* [WHAT YOU HAVE TO DO]
Return the listing in full. Keep each line exactly as it is.

* [GIVEN MATERIAL]
========================================================================

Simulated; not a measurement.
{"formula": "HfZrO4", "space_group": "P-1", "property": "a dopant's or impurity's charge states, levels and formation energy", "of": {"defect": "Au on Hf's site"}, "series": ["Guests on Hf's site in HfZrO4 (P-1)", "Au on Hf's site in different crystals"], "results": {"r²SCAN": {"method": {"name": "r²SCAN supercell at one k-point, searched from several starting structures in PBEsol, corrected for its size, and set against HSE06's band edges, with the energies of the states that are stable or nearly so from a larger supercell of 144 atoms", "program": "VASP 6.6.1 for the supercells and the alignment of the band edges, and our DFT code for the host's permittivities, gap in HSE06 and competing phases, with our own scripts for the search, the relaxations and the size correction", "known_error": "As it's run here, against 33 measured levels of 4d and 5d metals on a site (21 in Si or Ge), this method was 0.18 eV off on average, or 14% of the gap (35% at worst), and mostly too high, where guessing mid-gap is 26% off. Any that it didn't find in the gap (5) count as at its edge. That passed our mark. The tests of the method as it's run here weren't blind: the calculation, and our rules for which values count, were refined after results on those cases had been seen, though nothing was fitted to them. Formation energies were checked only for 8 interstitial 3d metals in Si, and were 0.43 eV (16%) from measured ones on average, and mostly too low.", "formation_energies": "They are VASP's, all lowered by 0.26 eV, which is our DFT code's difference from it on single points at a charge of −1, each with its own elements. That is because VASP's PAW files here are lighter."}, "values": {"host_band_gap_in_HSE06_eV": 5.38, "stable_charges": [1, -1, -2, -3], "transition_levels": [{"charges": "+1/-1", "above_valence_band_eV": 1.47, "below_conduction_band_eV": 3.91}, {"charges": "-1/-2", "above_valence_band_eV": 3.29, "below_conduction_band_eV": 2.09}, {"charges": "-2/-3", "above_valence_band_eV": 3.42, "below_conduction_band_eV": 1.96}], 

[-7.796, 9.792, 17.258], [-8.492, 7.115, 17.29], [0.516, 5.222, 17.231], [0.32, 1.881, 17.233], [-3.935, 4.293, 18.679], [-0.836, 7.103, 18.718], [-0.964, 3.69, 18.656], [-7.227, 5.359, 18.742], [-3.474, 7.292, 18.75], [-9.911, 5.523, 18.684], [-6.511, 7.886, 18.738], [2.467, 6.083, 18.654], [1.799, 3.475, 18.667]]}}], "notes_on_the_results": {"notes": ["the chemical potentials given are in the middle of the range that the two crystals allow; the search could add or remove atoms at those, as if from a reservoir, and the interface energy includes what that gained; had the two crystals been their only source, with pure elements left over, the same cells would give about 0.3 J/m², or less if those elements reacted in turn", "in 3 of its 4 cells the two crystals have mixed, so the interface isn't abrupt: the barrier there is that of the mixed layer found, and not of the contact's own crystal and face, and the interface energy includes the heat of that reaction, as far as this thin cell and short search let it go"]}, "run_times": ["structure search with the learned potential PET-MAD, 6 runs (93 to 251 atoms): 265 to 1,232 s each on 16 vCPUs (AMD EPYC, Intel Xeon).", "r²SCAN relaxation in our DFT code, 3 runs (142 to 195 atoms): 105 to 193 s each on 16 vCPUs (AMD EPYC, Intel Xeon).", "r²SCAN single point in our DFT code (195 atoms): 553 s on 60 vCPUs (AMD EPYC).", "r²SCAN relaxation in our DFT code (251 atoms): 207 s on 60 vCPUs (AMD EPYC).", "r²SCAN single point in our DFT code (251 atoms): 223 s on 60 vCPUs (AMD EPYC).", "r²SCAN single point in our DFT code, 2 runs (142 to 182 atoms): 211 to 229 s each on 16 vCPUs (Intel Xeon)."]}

========================================================================

* [RESPONSE BELOW]
Simulated; not a measurement.
{"formula": "HfZrO4", "space_group": "P-1", "property": "a dopant's or impurity's charge states, levels and formation energy", "of": {"defect": "Au on Hf's site"}, "series": ["Guests on Hf's site in HfZrO4 (P-1)", "Au on Hf's site in different crystals"], "results": {"r²SCAN": {"method": {"name": "r²SCAN supercell at one k-point, searched from several starting structures in PBEsol, corrected for its size, and set against HSE06's band edges, with the energies of the states that are stable or nearly so from a larger supercell of 144 atoms", "program": "VASP 6.6.1 for the supercells and the alignment of the band edges, and our DFT code for the host's permittivities, gap in HSE06 and competing phases, with our own scripts for the search, the relaxations and the size correction", "known_error": "As it's run here, against 33 measured levels of 4d and 5d metals on a site (21 in Si or Ge), this method was 0.18 eV off on average, or 14% of the gap (35% at worst), and mostly too high, where guessing mid-gap is 26% off. Any that it didn't find in the gap (5) count as at its edge. That passed our mark. The tests of the method as it's run here weren't blind: the calculation, and our rules for which values count, were refined after results on those cases had been seen, though nothing was fitted to them. Formation energies were checked only for 8 interstitial 3d metals in Si, and were 0.43 eV (16%) from measured ones on average, and mostly too low.", "formation_energies": "They are VASP's, all lowered by 0.26 eV, which is our DFT code's difference from it on single points at a charge of −1, each with its own elements. That is because VASP's PAW files here are lighter."}, "values": {"host_band_gap_in_HSE06_eV": 5.38, "stable_charges": [1, -1, -2, -3], "transition_levels": [{"charges": "+1/-1", "above_valence_band_eV": 1.47, "below_conduction_band_eV": 3.91}, {"charges": "-1/-2", "above_valence_band_eV": 3.29, "below_conduction_band_eV": 2.09}, {"charges": "-2/-3", "above_valence_band_eV": 3.42, "below_conduction_band_eV": 1.96}], 

[-7.796, 9.792, 17.258], [-8.492, 7.115, 17.29], [0.516, 5.222, 17.231], [0.32, 1.881, 17.233], [-3.935, 4.293, 18.679], [-0.836, 7.103, 18.718], [-0.964, 3.69, 18.656], [-7.227, 5.359, 18.742], [-3.474, 7.292, 18.75], [-9.911, 5.523, 18.684], [-6.511, 7.886, 18.738], [2.467, 6.083, 18.654], [1.799, 3.475, 18.667]]}}], "notes_on_the_results": {"notes": ["the chemical potentials given are in the middle of the range that the two crystals allow; the search could add or remove atoms at those, as if from a reservoir, and the interface energy includes what that gained; had the two crystals been their only source, with pure elements left over, the same cells would give about 0.3 J/m², or less if those elements reacted in turn", "in 3 of its 4 cells the two crystals have mixed, so the interface isn't abrupt: the barrier there is that of the mixed layer found, and not of the contact's own crystal and face, and the interface energy includes the heat of that reaction, as far as this thin cell and short search let it go"]}, "run_times": ["structure search with the learned potential PET-MAD, 6 runs (93 to 251 atoms): 265 to 1,232 s each on 16 vCPUs (AMD EPYC, Intel Xeon).", "r²SCAN relaxation in our DFT code, 3 runs (142 to 195 atoms): 105 to 193 s each on 16 vCPUs (AMD EPYC, Intel Xeon).", "r²SCAN single point in our DFT code (195 atoms): 553 s on 60 vCPUs (AMD EPYC).", "r²SCAN relaxation in our DFT code (251 atoms): 207 s on 60 vCPUs (AMD EPYC).", "r²SCAN single point in our DFT code (251 atoms): 223 s on 60 vCPUs (AMD EPYC).", "r²SCAN single point in our DFT code, 2 runs (142 to 182 atoms): 211 to 229 s each on 16 vCPUs (Intel Xeon)."]}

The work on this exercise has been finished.